Many eyes but few leads from Times Square

The NYPD has 82 cameras in and around Times Square and was still poring through them yesterday. After reviewing footage from 30 cameras Sunday, police found just three with leads for Saturday’s would-be car bomber.

With scant images of the Nissan Pathfinder’s driver, Mayor Michael Bloomberg yesterday renewed his push for the Midtown Manhattan Security Initiative, a network of public and private security cameras to blanket 30th to 60th streets, river to river.
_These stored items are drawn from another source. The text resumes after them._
Simulation summary

Within r2SCAN-D4//ωB97X-D3(BJ), the gas-phase dissociative ionization e⁻ + AlMe(NEt2) → AlMe⁺ + NEt2 + 2 e⁻ (remark: not checked against measurements) is found to have a thermochemical threshold at 0 K of 9.99 eV.
the gas-phase ion-pair formation e⁻ + Si(NMe2)2(OiPr) → Si(NMe2)2⁺ + OiPr⁻ + e⁻ was studied in B2GP-PLYP-D3(BJ)//ωB97X-D3(BJ) (remark: not checked against measurements), where its thermochemical threshold at 0 K equals 8.64 eV.
the gas-phase reaction of V(NH2) with a free electron to produce V and the NH2⁻ anion was studied in ωB97M-V//ωB97X-D3(BJ) (remark: not checked against measurements; a ground state's spin is unsure), where its thermochemical threshold at 0 K equals 2.66 eV.
Within ωB97M-V//ωB97X-D3(BJ), Cl-atom loss on electron ionization of gaseous InHCl (products: InH⁺ + Cl + 2 e⁻) (remark: not checked against measurements) is found to have a thermochemical threshold at 0 K of 10.74 eV.
Within ωB97M-V//ωB97X-D3(BJ), the gas-phase dissociative ionization e⁻ + SnMe(OH)3 → Sn(OH)3 + CH3⁺ + 2 e⁻ (remark: not checked against measurements) is found to have a thermochemical threshold at 0 K of 12.68 eV.
the gas-phase electron-impact dissociative ionization NiBr + e⁻ → Br⁺ + Ni + 2e⁻ was studied in r2SCAN-D4//ωB97X-D3(BJ) (remark: not checked against measurements; includes a large, rough spin-orbit shift; an electronic state is unsure), where its thermochemical threshold at 0 K equals 15.15 eV.
the gas-phase DEA reaction Sn(GeH3)Cl3 + e⁻ → Sn(GeH3)Cl2 + Cl⁻ was studied in ωB97M-V//ωB97X-D3(BJ) (remark: not checked against measurements), where its thermochemical threshold at 0 K equals 0.10 eV.
Within PBE0-D3(BJ)//ωB97X-D3(BJ), the gas-phase ion-pair formation e⁻ + GeMe(OH)3 → GeMe(OH)2⁺ + OH⁻ + e⁻ (remark: not checked against measurements) is found to have a thermochemical threshold at 0 K of 9.76 eV.
Within PBE0-D3(BJ)//ωB97X-D3(BJ), the gas-phase electron-impact dissociative ionization e + SO(OH)2 → SO(OH)⁺ + OH + 2e (parent molecule: sulfurous acid) (remark: not checked against measurements) is found to have a thermochemical threshold at 0 K of 11.96 eV.
Within PBE0-D3(BJ)//ωB97X-D3(BJ), the electron-impact fragmentation of Co(SiCl3)(CO)3 gas into the positive ion Co(CO)3⁺ and the negative ion SiCl3⁻ (remark: not checked against measurements) is found to have a thermochemical threshold at 0 K of 6.55 eV.
Within PBE0-D3(BJ)//ωB97X-D3(BJ), the gas-phase ion-pair formation e⁻ + PMe2(NHtBu) → PMe2⁻ + NHtBu⁺ (rearranged) + e⁻ (remark: not checked against measurements) is found to have a thermochemical threshold at 0 K of 7.56 eV.
Within PBE0-D3(BJ)//ωB97X-D3(BJ), the gas-phase dissociative electron attachment e⁻ + VO(OH)3 → V(OH)3⁻ + O (remark: not checked against measurements) is found to have a thermochemical threshold at 0 K of 4.94 eV.
the ionizing collision of an electron with a free ZrF4(CO) molecule producing ZrF3(CO) + F⁺ + 2e was studied in B2GP-PLYP-D3(BJ)//ωB97X-D3(BJ) (remark: not checked against measurements), where its thermochemical threshold at 0 K equals 23.86 eV.
the electron-impact fragmentation of WF4 gas into the cation WF3⁺ and the atomic anion F⁻ was studied in B2GP-PLYP-D3(BJ)//ωB97X-D3(BJ) (remark: not checked against measurements; a ground state's spin is unsure), where its thermochemical threshold at 0 K equals 10.55 eV.
the gas-phase dissociative electron attachment e⁻ + CuCp(PH3) → CuCp⁻ + PH3 was studied in r2SCAN-D4//ωB97X-D3(BJ) (remark: not checked against measurements; a structure keeps a stray imaginary mode), where its thermochemical threshold at 0 K equals 1.11 eV.
the ionizing collision of an electron with a free CHF2CHF molecule producing C2HF3 + H⁺ + 2e (parent molecule: 1,2,2-trifluoroethyl radical) was studied in CCSD(T)//ωB97X-D3(BJ) (remark: not checked against measurements), where its thermochemical threshold at 0 K equals 15.43 eV.
Within ωB97M-V//ωB97X-D3(BJ), the gas-phase dissociative electron attachment e⁻ + SiMe3(OEt) → SiMe3⁻ + OEt (remark: not checked against measurements; a structure keeps a stray imaginary mode) is found to have a thermochemical threshold at 0 K of 4.13 eV.
Within PBE0-D3(BJ)//ωB97X-D3(BJ), electron-impact polar dissociation of Fe(NO) gas to NO⁻ + Fe⁺ (remark: not checked against measurements; a ground state's spin is unsure) is found to have a thermochemical threshold at 0 K of 8.82 eV.
F-atom loss on electron ionization of gaseous ZrF3(NH2) (products: ZrF2(NH2)⁺ + F + 2 e⁻) was studied in PBE0-D3(BJ)//ωB97X-D3(BJ) (remark: not checked against measurements), where its thermochemical threshold at 0 K equals 13.58 eV.
Within ωB97M-V//ωB97X-D3(BJ), the gas-phase dissociative ionization e⁻ + Ta(NtBu)H3 → TaH3 + NtBu⁺ (rearranged) + 2 e⁻ (remark: not checked against measurements; unsure, as CCSD(T) disagrees) is found to have a thermochemical threshold at 0 K of 12.51 eV.
Within CCSD(T)//ωB97X-D3(BJ), the gas-phase dissociative electron attachment e⁻ + NbCl2 → NbCl + Cl⁻ (remark: not checked against measurements) is found to have a thermochemical threshold at 0 K of 1.60 eV.
the gas-phase dissociative ionization e⁻ + AlCl2(NMe3) → AlCl2⁺ + NMe3 + 2 e⁻ was studied in PBE0-D3(BJ)//ωB97X-D3(BJ) (remark: not checked against measurements), where its thermochemical threshold at 0 K equals 9.35 eV.
the gas-phase ion-pair formation e⁻ + MoO2Cl2(NMe3) → MoOCl2(NMe3)⁺ + O⁻ + e⁻ was studied in r2SCAN-D4//ωB97X-D3(BJ) (remark: not checked against measurements), where its thermochemical threshold at 0 K equals 11.27 eV.
the gas-phase DEA reaction CH2F + e⁻ → CH2⁻ + F was studied in B2GP-PLYP-D3(BJ)//ωB97X-D3(BJ) (remark: not checked against measurements), where its thermochemical threshold at 0 K equals 4.53 eV.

The expansion of Lower Manhattan’s “Ring of Steel,” has come under fire from civil liberties advocates.

“That will greatly enhance our ability and the ability of the police to detect suspicious activity in real time and disrupt possible attacks,” Bloomberg said. “It will also give police more evidence more quickly concerning incidents.”

Yesterday, police went to stores and banks to check their cameras and even called on tourists to come forward with potentially relevant footage, as a Pennsylvania resident did.

Police Commissioner Raymond Kelly said Sunday that a surveillance system would have analytic software that could detect such suspicious behavior as a bag left unattended or a vehicle cruising many times around the same block. “It has a lot of promise in that regard,” he said.

However, the MTA’s $215 million contract with Lockheed Martin for a surveillance system to detect abandoned objects failed to work when bags were positioned among hundreds of moving forms, WNYC reported last month.